Students at the School of Management are going green.

The new SOM Student Sustainability Team, which formed this fall, aims to assist the SOM community with environmentally friendly practices that range from reducing electricity use in buildings to running “zero-landfill” events. Though SOM staff have promoted sustainability in the past, members of the group said the school’s first student-run effort will not only raise campus awareness about sustainability but also allow students to shape and implement green initiatives that the rest of the University could later adopt.

“I would say that the sustainability team at SOM is critical in establishing a culture of sustainability, and as we send tomorrow’s business leaders out into the world we want them to have the expectation that it’s just an intrinsic part of a corporate culture,” said Melissa Goodall, assistant director of the Yale Office of Sustainability, which oversees the University’s green initiatives.

Goodall, whose office helped coordinate the new SOM team, said the sustainability group developed as part of a University-wide push for sustainable practices at the SOM, the School of Forestry and Environmental Studies and the Divinity School. She added that this team differs from the Student Taskforce for Environmental Partnership, or STEP, in that it focuses not only on peer education but also on creating and implementing new strategies designed by SOM students.

Justin Lindenmayer SOM ’13 FES ’13, the team’s leader, said sustainable initiatives are not new to the SOM. Staff have led green projects in the past, he said, at one point establishing “pen pails” that collected old and broken pens from professors and recycled the materials for use in backpacks and other items.

Though those previous efforts were initiated by staff members, Lindenmayer said the sustainability team aims to increase student involvement in sustainable practices.

“While the SOM has been working on environmental sustainability initiatives for a number of years, it hopes that the launch of this team will institutionalize sustainability at the school and will facilitate even greater collaboration between students and staff,” he said.

On Monday and Tuesday, the SOM ran two catered events without producing any nonrecyclable or noncompostable waste as part of the sustainability team’s pilot project to reduce overall waste at SOM functions.
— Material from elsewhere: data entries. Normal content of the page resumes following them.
First-principles data

Formula; Space group; System; measured; Theory; Result
InPS3Se; P1; +1.5% uniaxial strain along [001]; -; evGW@r²SCAN; calculated Eg (direct) 4.051 eV
BeHg3Te4; I-42m; -; -; r²SCANh; calculated Eg (direct) 0.893 eV
SrCa2TeO6; R-3; -; -; QSGW; calculated Eg (direct) 7.539 eV
ordered Cd0.75Hg0.25Te; R3m; -; Cd0.75Hg0.25Te (alloy, F-43m): optical gap 1.15 eV (film, electrodeposited as x = 0.72, annealed at 300 C with Hg loss, optical absorption); PBEsol+D3(BJ); calculated Eg (direct) 0.406 eV
InGaS3; Cmc21; -; InGaS3 (P61): band gap 2.73 eV (imaging spectroscopic ellipsometry); PBE0-1/3; calculated Eg (direct) 4.203 eV
rock-salt SrSe; -; -3.6% biaxial strain in (001), no Poisson relaxation; unstrained SrSe (NaCl structure, Fm-3m): smallest direct gap 4.47 eV (2 K, at X); r²SCAN+D3(BJ); calculated Eg (direct) 3.026 eV
Cu2Ga2STe3; C2; -1% biaxial strain in the (001) plane; -; PBEsol; calculated Eg (direct) 0.456 eV
In2O3; R3m; -; In2O3 (Ia-3): optical gap 3.75 eV (direct, undoped); HSE06; calculated Eg (direct) 2.476 eV
AgCuAl2S4; I-42m; -; -; HSE06; "calculated Eg (direct) 2.635 eV; hole eff. mass (directional harmonic avg.) 0.650 m0"
CdHg2Zn2Se5; R3m; -; -; r2SCAN; calculated Eg (direct) 0.195 eV
Zn3PCl2I; Pm; -; -; GLLB-SC; calculated Eg (direct) 3.087 eV
Al2AsBi; R3m; -; -; B3PW91; calculated Eg (direct) 0.752 eV
RbSbO2; C2/c; -; -; TASK; calculated Eg (direct) 3.439 eV
BiTaO4; I41/a; -; BiTaO4 (P-1): band gap 2.77 eV (powder, UV-visible diffuse reflectance); GAM; calculated Eg (direct) 3.811 eV
In5GaP4Sb2; C222; uniaxial strain ε = -0.5% along [010]; -; B1WC; calculated Eg (direct) 0.627 eV
Ti3Pt3Ge2Si; I-4m2; -; -; HSEsol; calculated Eg (direct) 1.844 eV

Successfully limiting waste at those events involved finding caterers who provided recyclable or compostable plates, cups and utensils, Lindenmayer said, adding that the two events met their zero-landfill goals.

The team, in collaboration with similar teams at the Divinity and Forestry Schools, plans to publish a guide on sustainable catering for events, Lindenmayer said, as part of an effort to bring projects such as the zero-landfill initiative to the greater Yale community.

“The way the professional school teams are working is that they are a lot more empowered to work on the operational side of things, and so they are literally getting in there and talking to the facilities managers,” Goodall said.

Sarah Short SOM ’13 and Erin Solano SOM ’12, who are part of the new team, said the theme of sustainability is important to a business school education.

Short said she hopes students who follow more sustainable practices in the SOM will continue those environmentally friendly practices in their future careers and workplaces.

“It’s not that difficult to know to separate your recycling and know to turn off the lights when you leave the room,” she said. “I hope we can show our classmates that that’s not too big of a hurdle to overcome.”

The SOM team formed to help meet a goal announced by University President Richard Levin in 2005: reducing greenhouse gas emissions to 57 percent of their 2005 levels by 2020.